Work order
Write out the line that has "[PBEsol] ScYN2 (scandium" in it, along with each line that comes after it until the listing ends, and add nothing.

---

First-principles data

Q: What does r²SCAN+rVV10 give for the (201) surface of Ag2Mg7SnTe10 (P2, monoclinic)?
A: The specific surface energy is 0.49 J m-2.

Task: estimate the r²SCAN result for the (111) surface of NiCuSb2 (Pnnm, orthorhombic) (spin-paired calculation).
Answer: work function Φ 4.55 eV

Q: What does r²SCAN give for ordered Ge0.875Si0.125O2 (P2, monoclinic)?
A: The mean atomic volume is 14.6 A^3/atom.

Q: What does r²SCAN+rVV10 give for the (310) surface of RaBiO3 (Pm-3m, cubic)?
A: The specific surface energy is 0.86 J m-2.

Task: estimate the r²SCANh result for Ca2Al2Ge2Te (P3m1, trigonal).
Answer: formation energy per atom -0.85 eV/atom

Task: estimate the r²SCAN+U+rVV10 result for α-CoV2O6.
Answer: G 52 GPa and Young's modulus of elasticity 134 GPa

Task: estimate the r²SCAN result for Pb3CuSiSe4Br3 (P63).
Answer: density ρ 6.24 g/cm^3, E_hull (compound itself excluded from the hull) 32 meV/atom and cohesive energy 3.30 eV/atom

Q: What does r²SCAN+rVV10 give for Pb15TcO16 (P4mm, tetragonal) (remark: the magnetic order is undecided)?
A: The maximum local magnetic moment is 1.76 Bohr magnetons and the net magnetization is 0.06 T.

Task: estimate the r²SCAN result for the (110) surface of ScCo2Si (Fm-3m).
Answer: work function Φ 3.82 eV

Task: estimate the HSE06 result for AlIrBr6 (C2, monoclinic).
Answer: theoretical direct band gap 3.28 eV and theoretical E_gap with SO coupling 3.19 eV

Task: estimate the r²SCAN result for Mn5AlB6 (P21/m).
Answer: theoretical E_g 0.00 eV

Q: What does r²SCAN give for the (100) surface of BiRuS (Pbca, orthorhombic)?
A: The specific surface energy is 0.93 J m-2.

Q: What does r²SCAN+rVV10 give for Ba3ScRuAsO4 (P4/nmm, tetragonal)?
A: The G is 46 GPa and the Young's modulus of elasticity is 119 GPa.

Task: estimate the r²SCAN result for MgNiCu (Imma, orthorhombic).
Answer: compression modulus 121 GPa

Task: estimate the r²SCAN result for the (151) surface of YGaSn2 (Cmcm).
Answer: work function Φ 4.13 eV

Task: estimate the r²SCAN result for the (100) surface of Sc2TeS2 (Fddd, orthorhombic).
Answer: specific surface energy 0.46 J m-2

Q: What does r²SCAN give for ordered CsMg4Sb0.375As2.625 (P4/mmm, tetragonal)?
A: The formation energy per atom is -0.79 eV/atom.

Task: estimate the r²SCAN result for AgZnSn2As4 (I-4, tetragonal).
Answer: G 18 GPa and Young's modulus of elasticity 48 GPa

Q: What does DFT (r²SCAN) give for Ni7MnO8 (Fm-3m, cubic) (start: r²SCAN)?
A: The r2SCAN mean-field band gap underlying one-shot GW is 1.04 eV.

Task: estimate the r²SCAN result for the (001) surface of LiCaB9 (C2/m, monoclinic).
Answer: work function Φ 4.43 eV

Task: estimate the r²SCAN result for ScHfZr2N4 (R-3m, rhombohedral).
Answer: formation energy per atom -2.01 eV/atom

Q: What does r²SCAN give for Si3C3H4 (Imm2, orthorhombic)?
A: The formation energy per atom is -0.20 eV/atom.

Task: estimate the r²SCAN result for K2Sn3O7 (Pnma, orthorhombic).
Answer: G 47 GPa and Young's modulus of elasticity 122 GPa

Task: estimate the r²SCAN result for Fe32Ga4Al7Si21 (R3m).
Answer: density ρ 6.99 g/cm^3, cohesive energy 4.66 eV/atom and density of states at the Fermi energy 0.453 per eV per atom

Task: estimate the r²SCAN+U result for β-Mn2GeO4.
Answer: formation energy per atom -2.01 eV/atom

Task: estimate the PBEsol result for the (001) surface of LaGa5Pb (P4/nmm, tetragonal).
Answer: specific surface energy 0.20 J m-2

Q: What does an optimally tuned hybrid (PBE-based) give for Na2LiBiO4 (P2/c, monoclinic)?
A: The tuned short-range Hartree–Fock exchange fraction is 24.0 % and the Wannier spread Ω of the orbital used for tuning is 0.92 Å².

Task: estimate the r²SCAN+rVV10 result for Sn3Se4 (R-3m).
Answer: barrier height for layer gliding 1.70 meV/Å² and sliding barrier ΔE_slide (larger value if there are two inequivalent gaps) 1.70 meV/Å²

Q: What does r²SCANh give for Li12Hf5TiN12 (P1, triclinic)?
A: The formation energy per atom is -1.34 eV/atom.

Q: What does r²SCAN give for In8Ge6BPO28 (Cm, monoclinic)?
A: The formation energy per atom is -1.91 eV/atom.

Task: estimate the HSE06 result for Ga2Al4O9 (C2/c, monoclinic).
Answer: mean atomic volume 8.8 A^3/atom

Q: What does HSE06 give for La3Cu3Sb4 (I-43d, cubic)?
A: The theoretical direct band gap is 0.57 eV and the theoretical E_gap with SO coupling is 0.40 eV.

First-principles data

[r2SCAN] YNbN2 [P63/mmc], +1.5% biaxial strain in the (0001) plane: E(ε) − E(0) = 8.734 meV per atom, mean biaxial stress (tension positive) = 7.545 GPa
[HSE06] Ca2ScSe3 [Immm]: atomic volume = 23.7 Å^3/atom
[TM] Zn2SiO4 [I-42m], 12 GPa (remark: doubtful: it relaxed to a cell whose proportions differ from the given one's by over 8%): atomic volume = 11.1 Å^3/atom; vs experiment: Zn2SiO4 (R-3) at ambient pressure: volume = 12.46 Å³/atom (diffraction)
[r2SCAN] Y4GaSi3 (yttrium gallium silicide) [Cm]: density of states within about 0.2 eV of the Fermi energy = 0.555 states/eV per atom
[SevenNet-0 (machine-learned potential)] Na2Li2PtO4 (sodium lithium platinum oxide) [C2/m] (remark: without LO-TO splitting): highest phonon wavenumber at q = 0 (without LO–TO splitting) = 569 cm⁻¹
[GW (G0W0@r2SCAN)] Ga2TeSe [P-6m2], uniaxial strain ∥ [11-20]: +2.4%, transverse dimensions constant: calculated smallest valence-to-conduction band gap at the same k-point = 1.071 eV; vs experiment: GaTe0.5Se0.5 (alloy, monoclinic, C2/m): band gap = 1.8 eV (nanostructure, photoluminescence)
[PBEsol+DMFT] CoCuPd8 intermetallic [Cmmm]: maximum PM-phase persistent d-shell moment = 1.932 μ_B, largest instantaneous d-shell magnetic moment = 2.031 μ_B
[vdW-DF3-opt2] HgNi intermetallic [Pm-3m]: density of states within about 0.2 eV of the Fermi energy = 0.603 states/eV per atom, ⟨vF⟩ = 5.571 10⁵ m/s
[MS-B86bl] BaSrYAsO6 [F-43m] (remark: doubtful): hole conductivity effective mass (directional harmonic mean) = 1.408 m_e
[r2SCAN] Au4AgIn intermetallic [C2/m], uniaxial strain ∥ [001]: +0.8%: density of states within about 0.2 eV of the Fermi energy = 0.296 states/eV per atom, E(ε) − E(0) = 0.265 meV per atom, uniaxial stress σ (positive in tension) = 0.359 GPa
[PBEsol+SOC] SrVO2 (strontium vanadium oxide) [R-3m] (remark: not the ground state): calculated electronic band gap = 0.00 eV
[PBEsol] MgAs2O6 [P-31m], uniaxial strain ∥ [11-20]: -0.8%: E(ε) − E(0) = 0.595 meV per atom, uniaxial stress σ (positive in tension) = -2.367 GPa
[WC] Pb4SSeTe2 [R3m], 3 GPa: calculated electronic band gap = 0.34 eV
[r2SCAN] WFe2Ni intermetallic [P4/mmm], 5 GPa: volumetric strain = -2.057 %
[r2SCAN] CaAg2Ga3 intermetallic [P6/mmm]: theoretical density = 6.721 g/cc, avg. NN distance rNN = 2.791 Å, length of lattice vector a = 5.480 Å, c lattice constant = 4.417 Å, ⟨dNN⟩ (Ag site, 6-fold coordination) = 2.717 Å
[SCAN+rVV10] NiRe2O8 (nickel rhenium oxide) [P-3m1], (0001) in-plane biaxial strain of +3%, no out-of-plane cell relaxation: net magnetic moment μ = 0.18 Bohr magnetons per atom
[PBEsol] InAl2GaSb4 (indium aluminum gallium antimonide) [I-4]: compression modulus = 50 GPa
[r2SCAN] Cu2HgBrCl2I [P1], (001) in-plane biaxial strain of +1.6%: calculated electronic band gap = 0.41 eV
[PBEsol] BaSr3Pt4Ni4 intermetallic [Pmm2]: density of states within about 0.4 eV of the Fermi energy = 0.663 states/eV per atom, VRH shear modulus G = 44.15 GPa, Young's modulus E in the Hill approximation = 116.8 GPa, highest zone-center phonon frequency of the computed cell = 202.9 cm⁻¹, ΔE_mix vs. Imma SrPtNi and Imma BaPtNi = 6.240 meV per atom, Poisson's ratio (Voigt–Reuss–Hill average) = 0.323
[HSEsol] W2Ta [Cmmm]: atomic volume = 16.1 Å^3/atom
[PBEsol] PtAuSn4 intermetallic [P4/mmm]: basal-plane ρλ = 14.57 10⁻¹⁶ Ω m², ρλ product along [001] = 10.17 10⁻¹⁶ Ω m², Poisson's ratio (Voigt–Reuss–Hill average) = 0.433, longitudinal sound velocity vl (polycrystalline) = 3.259 km/s, vt (polycrystal) = 1.117 km/s, Debye characteristic temperature from elastic data = 131.8 K
[HISS] Sn4PbSi3 (tin lead silicide) [R3m]: compression modulus = 58 GPa
[MN12-SX] RuPSe [P21/c], (001) in-plane biaxial strain of +1.5%: calculated smallest valence-to-conduction band gap at the same k-point = 1.535 eV
[SG4] Ba2Sr2InGa3Al4 [I4mm]: density of states within about 0.4 eV of the Fermi energy = 0.378 states/eV per atom
[HSE06] ZnMoO4 (zinc molybdenum oxide) [P2/c] (remark: without LO-TO splitting): highest phonon wavenumber at q = 0 (without LO–TO splitting) = 917 cm⁻¹; vs experiment: highest zone-centre phonon = 878 cm⁻¹ (powder, FT-Raman)
[HISS+SOC] LaPtNiAl intermetallic [R3m]: density of states within about 0.2 eV of the Fermi energy = 0.445 states/eV per atom, ⟨vF⟩ = 5.460 10⁵ m/s
[MN15] TiCoCuSn intermetallic [F-43m]: calculated electronic band gap = 1.64 eV
[PBEsol] PdSnTe [F-43m] (remark: doubtful): bulk resistivity at room temperature = 54.0 μΩ-cm
[r2SCAN+SOC] Mg3La3AlGa2Si3 [C2]: calculated electronic band gap = 0.00 eV
[PBEsol] ScYN2 (scandium yttrium nitride) [Pmm2]: enthalpy of formation = -1.89 eV/atom
[r2SCAN] BaMg5P4 (barium magnesium phosphide) [P-3m1], uniaxial strain ∥ [1-100]: +0.75% (remark: without LO-TO splitting): highest phonon wavenumber at q = 0 (without LO–TO splitting) = 358 cm⁻¹
[BEEF-vdW] La2AgCu intermetallic [Fm-3m]: compression modulus = 50 GPa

---

Task result
[PBEsol] ScYN2 (scandium yttrium nitride) [Pmm2]: enthalpy of formation = -1.89 eV/atom
[r2SCAN] BaMg5P4 (barium magnesium phosphide) [P-3m1], uniaxial strain ∥ [1-100]: +0.75% (remark: without LO-TO splitting): highest phonon wavenumber at q = 0 (without LO–TO splitting) = 358 cm⁻¹
[BEEF-vdW] La2AgCu intermetallic [Fm-3m]: compression modulus = 50 GPa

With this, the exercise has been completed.